“I’m going to party like it’s 1999.” Sans partying, I remember when 1999 had clairvoyant air about it. Move over, Superman, TIME is faster than a speeding bullet. It’s true. Days before the clock strikes midnight this new year’s eve, all around me women are posting their “Word for the year.” I’m not a fan of following the crowd, I blame my innate rebellious bend, but this year the Lord keeps nudging me to pray about a word He wants me to have as my- our- own. Rebelliousness in check and blinders on as not to invite anyone’s thought for me except for the Lord’s, and I pray for a word.
God is faithful.
But He said to me, “My grace is sufficient for you, for My power is perfected in weakness.’ Therefore, I will boast all the more gladly in my weakness, so that the power of Christ may rest on me. That is why, for the sake of Christ, I delight in weaknesses, in insults, in hardships, in persecutions, in difficulties. For when I am weak, then I am strong. 2 Cor 12: 9-10
And so it is. Do you see it too? Grace! Nope. Power? Strong? Strength? Nope. Nope. Nope. Weakness? Yep, weakness.
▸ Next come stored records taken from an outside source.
Computed values

We ran PBEsol+DMFT on the iron cobalt germanide FeCo2Ge in P4/mmm (+1.6% biaxial strain in the (001) plane) and found that its largest screened d-shell local moment in the paramagnetic phase is 2.479 μB and its maximum instantaneous local moment of a d shell is 2.695 μB.

When intermetallic MnFe3Pd3Ni in Pmm2 is calculated with PBEsol+DMFT, the largest screened d-shell local moment in the paramagnetic phase is 3.636 μB and the maximum instantaneous local moment of a d shell is 3.777 μB.

We ran PBEsol+DMFT on the vanadium zirconium sulfide V3ZrS8 in R-3m and found that its largest screened d-shell local moment in the paramagnetic phase is 0.604 μB, its maximum instantaneous local moment of a d shell is 1.856 μB and its QP mass enhancement is 1.518.

We ran PBEsol+DMFT on intermetallic Mn2Co2Al7 in C2/m (+2% biaxial strain in the (001) plane, other dimensions held) and found that its largest screened d-shell local moment in the paramagnetic phase is 1.887 μB and its maximum instantaneous local moment of a d shell is 2.566 μB.

When BaSrFeSbO6 in F-43m is calculated with PBEsol+DMFT, the largest screened d-shell local moment in the paramagnetic phase is 4.690 μB and the maximum instantaneous local moment of a d shell is 4.719 μB.

When the hafnium tantalum vanadium carbide Hf5TaVC3 in P3m1 (at 1.5 GPa) is calculated with PBEsol+DMFT, the largest screened d-shell local moment in the paramagnetic phase is 1.550 μB, the maximum instantaneous local moment of a d shell is 2.392 μB and the QP mass enhancement is 1.819.

When intermetallic Cr5Ir in P4/mmm is calculated with PBEsol+DMFT, the largest screened d-shell local moment in the paramagnetic phase is 0.415 μB, the maximum instantaneous local moment of a d shell is 2.026 μB and the QP mass enhancement is 1.314.

We ran PBEsol+DMFT on ScNbMnFe in P42/mmc (+1.5% biaxial strain in the (001) plane) and found that its largest screened d-shell local moment in the paramagnetic phase is 0.721 μB, its maximum instantaneous local moment of a d shell is 2.010 μB and its QP mass enhancement is 1.606.

We ran PBEsol+DMFT on CrTa2CN2 in I4/mmm and found that its largest screened d-shell local moment in the paramagnetic phase is 1.415 μB and its maximum instantaneous local moment of a d shell is 2.231 μB.

When intermetallic ZrMn2Pd9 in P4/mmm is calculated with PBEsol+DMFT, the largest screened d-shell local moment in the paramagnetic phase is 4.060 μB and the maximum instantaneous local moment of a d shell is 4.145 μB.

When intermetallic SrMnIn3 in Pm-3m is calculated with PBEsol+DMFT, the largest screened d-shell local moment in the paramagnetic phase is 3.052 μB and the maximum instantaneous local moment of a d shell is 3.335 μB.

When the lead cobalt fluoride PbCoF4 in C2/m is calculated with PBEsol+DMFT, the largest screened d-shell local moment in the paramagnetic phase is 2.941 μB and the maximum instantaneous local moment of a d shell is 2.954 μB.

When the magnesium cobalt bismuth oxide MgCo2BiO6 in R3 (-1% biaxial strain in the (0001) plane) is calculated with PBEsol+DMFT, the largest screened d-shell local moment in the paramagnetic phase is 0.482 μB, the maximum instantaneous local moment of a d shell is 1.381 μB and the QP mass enhancement is 1.430.

When the strontium rhodium hydride Sr2RhH5 in I4mm is calculated with PBEsol+DMFT, the largest screened d-shell local moment in the paramagnetic phase is 0.042 μB and the maximum instantaneous local moment of a d shell is 1.015 μB.

We ran PBEsol+DMFT on ScTi2NbO7 in Cmcm and found that its largest screened d-shell local moment in the paramagnetic phase is 0.137 μB and its maximum instantaneous local moment of a d shell is 1.501 μB.

We ran PBEsol+DMFT on intermetallic CrPt12Zn3 in P4/mmm and found that its largest screened d-shell local moment in the paramagnetic phase is 3.152 μB and its maximum instantaneous local moment of a d shell is 3.493 μB.

We ran PBEsol+DMFT on intermetallic MoAu2 in Cmcm (on the lattice of MoPd2) and found that its largest screened d-shell local moment in the paramagnetic phase is 0.237 μB, its maximum instantaneous local moment of a d shell is 1.808 μB and its QP mass enhancement is 1.152.

We ran PBEsol+DMFT on intermetallic Mn2Ni3 in R-3m and found that its largest screened d-shell local moment in the paramagnetic phase is 0.658 μB, its maximum instantaneous local moment of a d shell is 2.162 μB and its QP mass enhancement is 1.839.

When TaTiCo2 in P4/mmm (-3% uniaxial strain along [001]) is calculated with PBEsol+DMFT, the largest screened d-shell local moment in the paramagnetic phase is 0.371 μB, the maximum instantaneous local moment of a d shell is 1.616 μB and the QP mass enhancement is 1.467.

When VSn2S6 in R-3 (on the lattice of NbSn2S6) is calculated with PBEsol+DMFT, the largest screened d-shell local moment in the paramagnetic phase is 0.578 μB, the maximum instantaneous local moment of a d shell is 1.839 μB and the QP mass enhancement is 1.448.

When MgTaRh2 in Fm-3m is calculated with PBEsol+DMFT, the largest screened d-shell local moment in the paramagnetic phase is 0.089 μB, the maximum instantaneous local moment of a d shell is 1.172 μB and the QP mass enhancement is 1.084.

When Heusler MnCo2Sn (+1% uniaxial strain along [110]) is calculated with PBEsol+DMFT, the largest screened d-shell local moment in the paramagnetic phase is 3.511 μB and the maximum instantaneous local moment of a d shell is 3.668 μB.

We ran PBEsol+DMFT on MnAl3 in P42/mnm (+0.8% biaxial strain in the (001) plane) and found that its largest screened d-shell local moment in the paramagnetic phase is 0.810 μB, its maximum instantaneous local moment of a d shell is 2.012 μB and its QP mass enhancement is 1.885.

When the titanium ruthenium germanide TiRu6Ge6 in P6/mmm is calculated with PBEsol+DMFT, the largest screened d-shell local moment in the paramagnetic phase is 0.716 μB and the maximum instantaneous local moment of a d shell is 1.704 μB.

When intermetallic Fe5Sn in P-3m1 (-1.5% biaxial strain in the (0001) plane) is calculated with PBEsol+DMFT, the largest screened d-shell local moment in the paramagnetic phase is 2.242 μB and the maximum instantaneous local moment of a d shell is 2.553 μB.

We ran PBEsol+DMFT on intermetallic FePd4Ni4 in C2/m (-2% biaxial strain in the (100) plane) and found that its largest screened d-shell local moment in the paramagnetic phase is 2.854 μB and its maximum instantaneous local moment of a d shell is 2.990 μB.

We ran PBEsol+DMFT on intermetallic Fe2Co in P-3m1 (+1.2% biaxial strain in the (0001) plane) and found that its largest screened d-shell local moment in the paramagnetic phase is 1.961 μB and its maximum instantaneous local moment of a d shell is 2.442 μB.

We ran PBEsol+DMFT on the rhenium palladium oxide RePdO4 in P2_1/c and found that its largest screened d-shell local moment in the paramagnetic phase is 0.119 μB, its maximum instantaneous local moment of a d shell is 0.914 μB and its QP mass enhancement is 1.086.

When intermetallic ZrMn2Zn3 in P4/mmm (-1% biaxial strain in the (001) plane) is calculated with PBEsol+DMFT, the largest screened d-shell local moment in the paramagnetic phase is 3.323 μB and the maximum instantaneous local moment of a d shell is 3.488 μB.

When intermetallic ScNiBi2 in P4/nmm is calculated with PBEsol+DMFT, the largest screened d-shell local moment in the paramagnetic phase is 0.060 μB, the maximum instantaneous local moment of a d shell is 0.938 μB and the QP mass enhancement is 1.118.

We ran PBEsol+DMFT on LaNiO2 in R-3m and found that its largest screened d-shell local moment in the paramagnetic phase is 1.038 μB and its maximum instantaneous local moment of a d shell is 1.186 μB.

We ran PBEsol+DMFT on FeCo2Rh in I-4m2 and found that its largest screened d-shell local moment in the paramagnetic phase is 1.792 μB, its maximum instantaneous local moment of a d shell is 2.402 μB and its QP mass enhancement is 2.704.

Who chooses WEAKNESS as their word for the year? sigh.
I’m not sure how this is going to go, but I do know a few things for sure. It IS from the Lord, for me, for my good and His glory, this new year. It IS true of me .In so many ways, I am weak, and I know it. I need God’s power in my life,“My power is perfected (how?) in weakness.” It’s time for me to boast more gladly (a superlative emphasizing an action done with full gladness-no regret or reservation) in my weakness, so that the power of Christ will rest on me. Therefore, I pray forward and trust the Lord in this year: in my weakness I will be strong.
I have to laugh. Weakness, God? It’s only right I would get a word to share that seems to swim upstream while the world screams strength and power to women. I’m good with it, though, because it’s what the Lord wants. Friends, really, we’re all weak, aren’t we?
Father God, I need you. I am weak; it is only through You my weakness can be made strong. I come to You and ask you show me how to be glad in what ordinarily frustrates and crumbles me. Come, Father, and rest Your power on my life. Show me my weakness. Empower me with gladness therein. Strengthen me, Oh Lord that where I am weak I will be made strong.
Did you choose a word for the year? Please share with me, I really would love to hear your choice and why.